Mr. Lukens insisted he could get Mrs. Clinton “up to speed” with a little training, and suggested putting a stand-alone computer in her office so she could check email without being connected to the State Department’s network.
Mrs. Clinton had just assumed office as secretary and the messages appear to be trying to sort out her early technology problems.
She has said that at that time, she was still using the email account she’d used during her eight years as a senator, conducting official State Department business on that account. She says she no longer has access to that account and so those messages are lost.
Mrs. Clinton refused a State Department email account, instead setting up an account tied to an email server she kept at her home in New York. That arrangement had the effect of illegally shielding her communications from scrutiny by the public and Congress for nearly six years.

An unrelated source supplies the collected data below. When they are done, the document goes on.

At the r²SCAN level, TiCu2Ga (Fm-3m) shows a lattice constant a of 5.963 angstrom.

According to r²SCAN, the (100) surface of Ir₂ErSi₂ (I4/mmm) (slab thickness = 4.0 Å) has a spin polarisation in the vicinity of the Fermi level of -50.37 % and a maximum atom-resolved spin moment of 2.841 μB.

At the N12-SX level, a 2D sheet of trigonal LaH<sub>2</sub>I (P-3m1, No. 164) (number of layers: 1) shows an E<sub>vac</sub> − E<sub>CBM</sub> of 3.2 eV.

According to r²SCAN, a neutral Si vacancy in HfSiC2 (Pmc21) (32-atom cell, from the pure elements) has an E<sub>f</sub> of 4.9 eV.

At the vdW-DF2 level, a (100)-oriented surface of orthorhombic CaMgCu (Pbcm, No. 57) (17.1 Å thick layer) (remark: doubtful: it includes the strain energy of another functional's geometry) shows a surface energy σ of 0.8 J/m^2.

According to vdW-DF3-opt2, a (010)-oriented surface of monoclinic PtAuAg<sub>2</sub> (C2/m, No. 12) (8.5 Å thick layer) has a workfunction of 5.0 eV.

According to HISS, a neutral Zr vacancy (14-fold site) in Zr3ZnN (Cmcm) (30-atom cell) has a density of states within about 0.4 eV of the Fermi energy of 0.498 states/eV per atom.

At the PBEsol level, tetragonal Mg<sub>4</sub>ScZn<sub>5</sub> (P4/mmm, No. 123) (remark: doubtful) shows a density of states within about 0.4 eV of the Fermi energy of 0.404 states/eV per atom.

According to PET-OMat-S (machine-learned potential), P incorporated on the Zn sublattice (PZn) in chalcopyrite zinc germanium diarsenide (sublattice concentration 1/16) has a substitution energy E<sub>sub</sub> of 2.3 eV.

According to PBEsol, P incorporated on the Si sublattice (PSi) (next to 3 C) in monoclinic Ge<sub>2</sub>SiC (Pm, No. 6) (sublattice concentration 1/6) has a density of states within about 0.4 eV of the Fermi energy of 0.152 states/eV per atom.

According to r²SCAN, tetragonal LaYAgZn (P4mm, No. 99) has a calculated band gap of 0.0 eV.

At the r²SCAN level, a neutral Ga vacancy in Y2ScGaN (P4/mmm) (30-atom cell, from the pure elements) shows an E<sub>f</sub> of 3.6 eV.

At the PBEsol level, a (10-10)-oriented surface of trigonal LaScPt<sub>2</sub>Ge<sub>2</sub> (P-3m1, No. 164) (11.3 Å thick layer) shows a workfunction of 4.7 eV.

According to PBEsol, the (11-20) surface of TaGe2 (P6222) (4.1 Å film) has a workfunction of 4.5 eV.

According to M06-SX, Cs2CuMnI6 (I4/mmm) has a calculated band gap of 0.6 eV.

According to optPBE-vdW, a (010)-oriented surface of orthorhombic ordered HgSe<sub>0.6</sub>Te<sub>0.4</sub> (Imm2, No. 44) (11.1 Å thick layer) has an ionization energy of 5.2 eV.

According to WC, tetragonal BeCdGe<sub>2</sub>As<sub>4</sub> (I-4, No. 82) (remark: doubtful: the gap is so narrow that the bands may be inverted) has a hole effective mass (harmonic mean over directions) of 0.070 m₀.

According to r²SCAN, tetragonal SrTe<sub>2</sub> (I4/mcm, No. 140) has a lattice constant a of 7.066 angstrom and a c of 8.468 angstrom.

According to r2SCAN+rVV10, a (001)-oriented surface of monoclinic VSi<sub>2</sub>O<sub>6</sub> (C2/c, No. 15) (7.5 Å thick layer) has a workfunction of 7.2 eV.

According to MACE-MPA-0 (machine-learned potential), a neutral Pd vacancy (VPd) in half-Heusler TiPdGe (48-atom cell, chemical potentials of the pure elements) has an E<sub>f</sub> of 1.6 eV.

At the HISS level, Sr substituting for Y (site 1 of 2) in Y6PAs5 (C2/m) (1 in 18) shows a density of states within about 0.4 eV of the Fermi energy of 0.107 states/eV per atom.

At the HSEsol level, monoclinic Bi<sub>2</sub>Sb<sub>4</sub>SeTe<sub>8</sub> (C2/m, No. 12) shows a calculated band gap of 0.4 eV.

According to AM05, orthorhombic WMoGe<sub>2</sub>Si<sub>2</sub> (Amm2, No. 38) has a density of states within about 0.4 eV of the Fermi energy of 0.184 states/eV per atom.

At the PBEsol level, BaMo6Te8 (R-3) (remark: doubtful: the average over energy may be far from the value at the Fermi level itself, and can even change the other way) shows a density of states within about 0.4 eV of the Fermi energy of 0.330 states/eV per atom.

At the r²SCAN level, orthorhombic Hf<sub>2</sub>TaZr<sub>3</sub>GaBi<sub>2</sub> (Amm2, No. 38) shows a mean interatomic distance between tantalum and its 12 nearest neighbouring atoms of 3.090 angstrom.

According to HSE06, Mg incorporated on the Si sublattice (MgSi) in beta-moly disilicide (sublattice concentration 1/18) (remark: doubtful: it includes the strain energy of another functional's geometry) has a substitution energy E<sub>sub</sub> of 1.1 eV.

According to HSE12s, tetragonal ScCu<sub>4</sub>ZnAl<sub>2</sub> (P4/mmm, No. 123) has a density of states within about 0.4 eV of the Fermi energy of 0.286 states/eV per atom.

According to LDA, S incorporated on the As sublattice (SAs) in tetragonal In<sub>2</sub>AlAs<sub>2</sub>Sb (I-4m2, No. 119) (sublattice concentration 1/10) (remark: doubtful: it includes the strain energy of another functional's geometry) has a substitution energy E<sub>sub</sub> of -0.4 eV.

According to r2SCAN+SOC, orthorhombic Sr<sub>3</sub>LiPd<sub>3</sub> (Cmcm, No. 63) (remark: doubtful: it includes the strain energy of another functional's geometry) has an E<sub>f</sub> of -0.5 eV atom⁻¹.

At the PBEsol level, Cd incorporated on the In sublattice (CdIn) in tetragonal InAsS<sub>4</sub> (I-4, No. 82) (sublattice concentration 1/5) (remark: doubtful: the moment doesn't fit the electron count, so bands are partly filled on this k-mesh) shows a net spin magnetization integrated over the cell of 0.525 μB and a maximum atom-resolved spin moment of 0.039 μB.

At the rMS-RPBEl level, monoclinic La<sub>8</sub>SbPTe<sub>6</sub> (C2/m, No. 12) shows a calculated band gap of 0.0 eV.

At the PET-OMat-S (machine-learned potential) level, a (010)-oriented surface of orthorhombic sodium nickel dioxide (NaNiO<sub>2</sub>) (Pmmn, No. 59) (4.5 Å thick layer) shows a surface energy σ of 0.3 J/m^2.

She finally returned some 32,000 government-related emails to the State Department in December 2014, or nearly two years after she’d left office.
Those messages are now being released under a court order — though a high percentage of them have been deemed to contain classified information, raising questions about whether she properly handled classified information.
She said this weekend that she took classification seriously, and wants all of her messages released — including those her own former department says are too secret to be seen by the public — in order to prove the information isn’t sensitive.
The new emails released by Judicial Watch on Monday showed Mrs. Clinton was interested in trying to get an encrypted handheld device similar to the one President Obama was using.
“These emails are shocking. They show the Obama State Department’s plan to set up non-government computers and a computer network for Hillary Clinton to bypass the State Department network,” Judicial Watch President Tom Fitton said. “That these records were withheld from the American people until now is scandalous and shows the criminal probe of Hillary Clinton’s email system should include current and former officials of the Obama administration.”